Famed Musicians Weigh In on AI-Generated Music
With the very recent controversy surrounding the possible release of AI-generated recordings of deceased Small Faces and Humble Pie singer Steve Marriott, it has become apparent that a tipping point in the evolution of music has been reached and breached. As the old joke goes, the difference between a drum machine and a drummer is that you only need to punch the information into a drum machine once. But in the year 2024, could it be possible that overnight, computers might make redundant numerous people who have spent years studiously honing their craft in studios and on stages, lips raw from mouthpieces, fingers callused from being rammed against piano keys or pressed against strings, often for little pay?
With that in mind, I approached some professional musicians to gather their perspectives on this thorny issue. Quotes have been edited for clarity.
Ricky Warwick, former lead singer and rhythm guitarist for Thin Lizzy:
“[Artificial intelligence] is not going to affect me because I’m not going to change what I’ve been doing. I’ve been recording and playing the same way for thirty-five years. But I don’t object to change. Change is inevitable. It happens. [But] music is about playing from the soul, and the human spirit, that can never be replaced no matter what you try to replace it with, especially with this fuckin’ shit [that’s been out lately]. It’s soulless and it’s banal because people are using shortcuts and they’re using machines, and you don’t get the magic anymore.”

EXERCISE REQUIREMENTS:
Use the article on AI-generated music to answer these questions.
1. Which deceased singer is named in connection with the possible release of AI-generated recordings?
2. For what purpose were the quotes edited?
3. How long does Ricky Warwick say he has been recording and playing the same way?

MATERIAL SUPPLIED:
Simulation summary

Calculations on Zr3P (space group Cmcm) with r²SCAN yield an enthalpy of formation of -0.92 eV/atom. With r²SCAN+U, we obtain for triclinic Ag₃V₄O₁₂ (space group P1, triclinic) a net spin moment of 0.00 μB/atom. Calculations on the (110) face of orthorhombic Ca₂Pd₄Ge₃ (space group Cmce, orthorhombic) with r²SCAN yield a work function Φ of 3.74 eV. Calculations on tetragonal Ag₂MgGeO₄ (space group I-4, tetragonal) with r²SCAN yield a cell volume per atom of 13.7 A^3/atom. Calculations on orthorhombic TiNbAs (space group Pnma, orthorhombic) with r²SCAN yield a bulk elastic modulus of 167 GPa. Calculations on orthorhombic Na₂BeSe₂ (space group Ibam, orthorhombic) with AFQMC on cohesion (against r²SCAN) yield a change in cohesive energy on going from DFT to auxiliary-field QMC of 0.01 eV/atom. With r²SCAN+rVV10, we obtain for the (11-1) face of monoclinic Ag₂Al₂Te₃S (space group C2, monoclinic) a specific surface energy of 0.46 J/m^2. Calculations on hexagonal BN (boron nitride) (space group P6₃/mmc, hexagonal) with derived from diffusion Monte Carlo on cohesion (with LDA's fixed nodes) and from the RPA on formation and cohesion (on r²SCAN's orbitals) yield a cohesive energy missed by the RPA of 0.37 eV/atom.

DFT results

| Compound | Symmetry | Case | Functional | Remark | Result | measured |
|---|---|---|---|---|---|---|
| trigonal Se | P3221 | +2% uniaxial strain along [0001], other dimensions held | HSE06@PBE | - | theoretical energy band gap 0.84 eV | unstrained Se (P3121): band gap 1.74 eV |
| Cu2InAlO4 | P-3m1 | +3% biaxial strain parallel to (10-10), zero out-of-plane strain | HSE06 | - | theoretical minimum direct band gap 3.024 eV | - |
| Rb2Co4O7 | C2/m | - | PBE+U | - | cell volume per atom 12.0 Å³ per atom | - |
| Sc3In2N5 | R-3m | - | r2SCAN | - | cell volume per atom 11.9 Å³ per atom | - |
| H2MnFeO4 | Pmc2_1 | - | PET-OMat-S (machine-learned potential) | - | cell volume per atom 8.9 Å³ per atom | - |
| Zn4ZrSb2As2 | P4/mmm | +1.5% biaxial strain in the (001) plane | r2SCAN | doubtful | strain energy per atom 3.267 meV per atom | - |
| InGa3N4 | Cm | -1% equibiaxial strain in (100) | PBE | - | hole effective mass m_h* harmonically averaged over directions 0.306 mₑ; strain energy per atom 2.834 meV per atom; mean in-plane stress σ_∥ (positive = tensile) -3.468 GPa | - |
| CdInAlO4 | Imma | - | PBE | - | formation energy -1.87 eV atom⁻¹ | - |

EXPECTED ANSWER:
1. Steve Marriott
2. For clarity
3. Thirty-five years